PUT YOUR PHONES AWAY!!! OR NOT.

How Teachers Start Lessons

How many of us start lessons by asking students to put their mobile phones away? Probably too many. The vast majority of our students come to class with a computer more powerful than all of NASA had in 1969. NASA used their technology to put men on the moon with a rocket. Our students use their technology to fight zombies with plants. Doesn’t that sound like a waste?

 How mobile phones have changed the world

Mobile phones dominate how we interact with each other and access information. Phone usage continues to increase year on year, regardless of where you are in the world. Well, almost. There is one place where mobile phone use is almost always discouraged. I don’t mean North Korea. I don’t mean China Eastern airlines. I mean the EFL classroom.

 What about Your Phone?!

How long has it been since you last looked at your mobile phone anyway? Five minutes? Ten? Half an hour at the most? If our students are using their phones half as much as we are, we’d better figure out a way of helping them use their phones to communicate in English.

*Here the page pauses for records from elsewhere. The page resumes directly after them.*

Simulation summary

PBE predicts that an aluminum atom occupying a tin lattice site in tin disulfide (SnS2) [I4_1/amd] (1 in 8) has a net spin magnetisation per cell of 0.952 μ_B and a largest atomic spin magnetic moment of 0.077 μ_B.

PBEsol predicts that a neutral missing hydrogen atom in B1 sodium hydride (32-atom cell) has a net spin magnetisation per cell of 1 μ_B and a largest atomic spin magnetic moment of 0.016 μ_B.

r²SCAN predicts that a phosphorus atom occupying an oxygen lattice site (2-fold site) in monoclinic zinc tungstate (1 in 16) has a net spin magnetisation per cell of 1 μ_B and a largest atomic spin magnetic moment of 0.318 μ_B.

PBE gives a neutral missing oxygen atom (site 1 of 3) in calcium metavanadate (CaV2O6) [C2/m] (27-atom cell) a net spin magnetisation per cell of 2 μ_B.

PBEsol predicts that a copper atom occupying a nickel lattice site (site 2 of 2) in Ni3Cs2P2I2 [Fmm2] (8.33% Cu) has a net spin magnetisation per cell of 1.002 μ_B and a largest atomic spin magnetic moment of 0.120 μ_B.

PBEsol gives a copper atom occupying a cobalt lattice site in double perovskite WCoBa2O6 (1 in 4) a net spin magnetisation per cell of 9.263 μ_B and a largest atomic spin magnetic moment of 2.627 μ_B.

LAK predicts that a cadmium atom occupying an indium lattice site in AlGaInN3 [Imm2] (1 in 5) has a net spin magnetisation per cell of 1 μ_B and a largest atomic spin magnetic moment of 0.199 μ_B.

r²SCAN predicts that a neutral missing gallium atom (site 2 of 3) in Al2Ga3InSb6 [P3m1] (36-atom cell) (remark: doubtful: the moment doesn't fit the electron count, so bands are partly filled on this k-mesh) has a net spin magnetisation per cell of 1.684 μ_B and a largest atomic spin magnetic moment of 0.139 μ_B.

vdW-DF2 predicts that a neutral Mo interstitial in WMoS4 [P-6m2] (24-atom cell) (remark: doubtful) has a net spin magnetisation per cell of 0.000 μ_B and a largest atomic spin magnetic moment of 0.000 μ_B.

HSE06 predicts that a neutral missing silicon atom (site 10 of 13) in Ge3Si13 [Pm] (32-atom cell) (remark: doubtful) has a net spin magnetisation per cell of 0.500 μ_B and a largest atomic spin magnetic moment of 0.073 μ_B.

PBE gives a lead atom occupying a gallium lattice site in GaIn2ScO6 [R3] (1 in 4) (remark: doubtful) a net spin magnetisation per cell of 0.926 μ_B.

PBEsol gives a neutral missing aluminum atom in AlIn3O6 [R3] (40-atom cell) a net spin magnetisation per cell of 3 μ_B and a largest atomic spin magnetic moment of 0.280 μ_B.

PBEsol predicts that a neutral missing mercury atom in ZnHgSiSe4 [I-4] (35-atom cell) (remark: doubtful: the moment doesn't fit the electron count, so bands are partly filled on this k-mesh) has a net spin magnetisation per cell of 1.71 μ_B and a largest atomic spin magnetic moment of 0.266 μ_B.

PBEsol predicts that a neutral missing germanium atom in zinc germanate (Zn2GeO4) [I-42d] (28-atom cell) has a net spin magnetisation per cell of 4 μ_B and a largest atomic spin magnetic moment of 0.631 μ_B.

LDA predicts that a neutral missing sodium atom in alpha-sodium aluminate [R-3m] (52-atom cell) (remark: doubtful) has a net spin magnetisation per cell of 0.263 μ_B and a largest atomic spin magnetic moment of 0.018 μ_B.

PBEsol predicts that a phosphorus atom occupying an oxygen lattice site (site 2 of 3) in NaH2AlCO5 [Imma] (1 in 20) has a net spin magnetisation per cell of 1 μ_B and a largest atomic spin magnetic moment of 0.162 μ_B.

PBEsol gives a bismuth atom occupying a lithium lattice site in LiPd2Mn [Fm-3m] (1 in 8) (remark: doubtful) a net spin magnetisation per cell of 35.31 μ_B.

PBEsol gives neutral antisite cadmium on the tin sublattice in SnZnCdO4 [Imma] (28-atom cell) a net spin magnetisation per cell of 2.001 μ_B and a largest atomic spin magnetic moment of 0.256 μ_B.

PBE predicts that a vanadium atom occupying a titanium lattice site in cubic STO [Pm-3m] (25% V) has a net spin magnetisation per cell of 1 μ_B and a largest atomic spin magnetic moment of 0.787 μ_B.

rev-vdW-DF2 gives a tin atom occupying a bismuth lattice site (next to 6 S) in Bi2MnS2Te2 [R3m] (12.5% Sn) a net spin magnetisation per cell of 18.99 μ_B and a largest atomic spin magnetic moment of 4.142 μ_B.

PBEsol predicts that a silicon atom occupying a scandium lattice site in a sheet of ScTeCl (under +1% of biaxial strain in its plane, 8.33% Si) has a net spin magnetisation per cell of 1 μ_B and a largest atomic spin magnetic moment of 0.208 μ_B.

LDA predicts that Cl substituting for Te in a sheet of WSeTe (1 in 12) (remark: doubtful) has a net spin magnetisation per cell of 0.336 μ_B and a largest atomic spin magnetic moment of 0.041 μ_B.

SCAN gives a neutral missing niobium atom in NbTaLi2O6 [R3] (40-atom cell) a net spin magnetisation per cell of 5 μ_B and a largest atomic spin magnetic moment of 0.868 μ_B.

PBEsol gives a neutral missing silver atom (next to 3 Br and 3 Cl) in LiAg2Cl2Br [P3m1] (24-atom cell) (remark: doubtful) a net spin magnetisation per cell of 0.185 μ_B and a largest atomic spin magnetic moment of 0.016 μ_B.

PBEsol predicts that a neutral missing aluminum atom (site 1 of 2) in Al2Ga3InN6 [P3m1] (36-atom cell) (remark: doubtful: the moment doesn't fit the electron count, so bands are partly filled on this k-mesh) has a net spin magnetisation per cell of 2.838 μ_B and a largest atomic spin magnetic moment of 0.441 μ_B.

PBE predicts that a neutral missing aluminum atom in AlGaAs2 [Pmc2_1] (32-atom cell) (remark: doubtful) has a net spin magnetisation per cell of 0.114 μ_B and a largest atomic spin magnetic moment of 0.015 μ_B.

PBE gives a neutral missing nitrogen atom (site 8 of 8) in ZrSi2N4 [Pm] (28-atom cell) (remark: doubtful) a net spin magnetisation per cell of 0.500 μ_B and a largest atomic spin magnetic moment of 0.039 μ_B.

r²SCAN predicts that an arsenic atom occupying a tellurium lattice site (site 3 of 3) in a sheet of Al2TeSe (16.7% As) has a net spin magnetisation per cell of 1 μ_B and a largest atomic spin magnetic moment of 0.251 μ_B.

PBE+D3(BJ) predicts that an indium atom occupying a molybdenum lattice site (site 1 of 4) in Mo4S4Se3Te [P3m1] (1 in 12) (remark: doubtful) has a net spin magnetisation per cell of 0.238 μ_B and a largest atomic spin magnetic moment of 0.037 μ_B.

LDA predicts that a mercury atom occupying an aluminum lattice site in AlGaIn2P4 [P3m1] (1 in 4) (remark: doubtful) has a net spin magnetisation per cell of 0.001 μ_B and a largest atomic spin magnetic moment of 0.000 μ_B.

r²SCAN gives a selenium atom occupying a bromine lattice site in Na6O2BrCl [Fm-3m] (1 in 4) a net spin magnetisation per cell of 1 μ_B and a largest atomic spin magnetic moment of 0.129 μ_B.

PBEsol gives a neutral missing silver atom in Ag2ReCl6 [R-3] (36-atom cell) a net spin magnetisation per cell of 11 μ_B and a largest atomic spin magnetic moment of 2.210 μ_B.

3 Ways to Incorporate Mobile Phones in Class

1. At the class level: forget writing, teach typing. Writing with a pen and paper is a 20th century skill. Our students need practice typing English with their thumbs. Turn writing tasks into an opportunity for students to send emails to you and each other. Youcan display these emails on your class IWB or projector screen.

2. At the center level: tell your center manager to invest in the Doceri app. This lets you link your tablet to your classroom computer which allows teachers to move around the classroom more and prepare board annotations ahead of time.

3. At the institution level: implement a BYOD (bring your own device) policy for students. The money saved from investing in tablets can be put into getting high quality Wi-Fi and training teachers to incorporate mobile devices in lessons.

Mobile phones are everywhere. Let’s make sure our students aren’t learning English in the North Korea of language classrooms.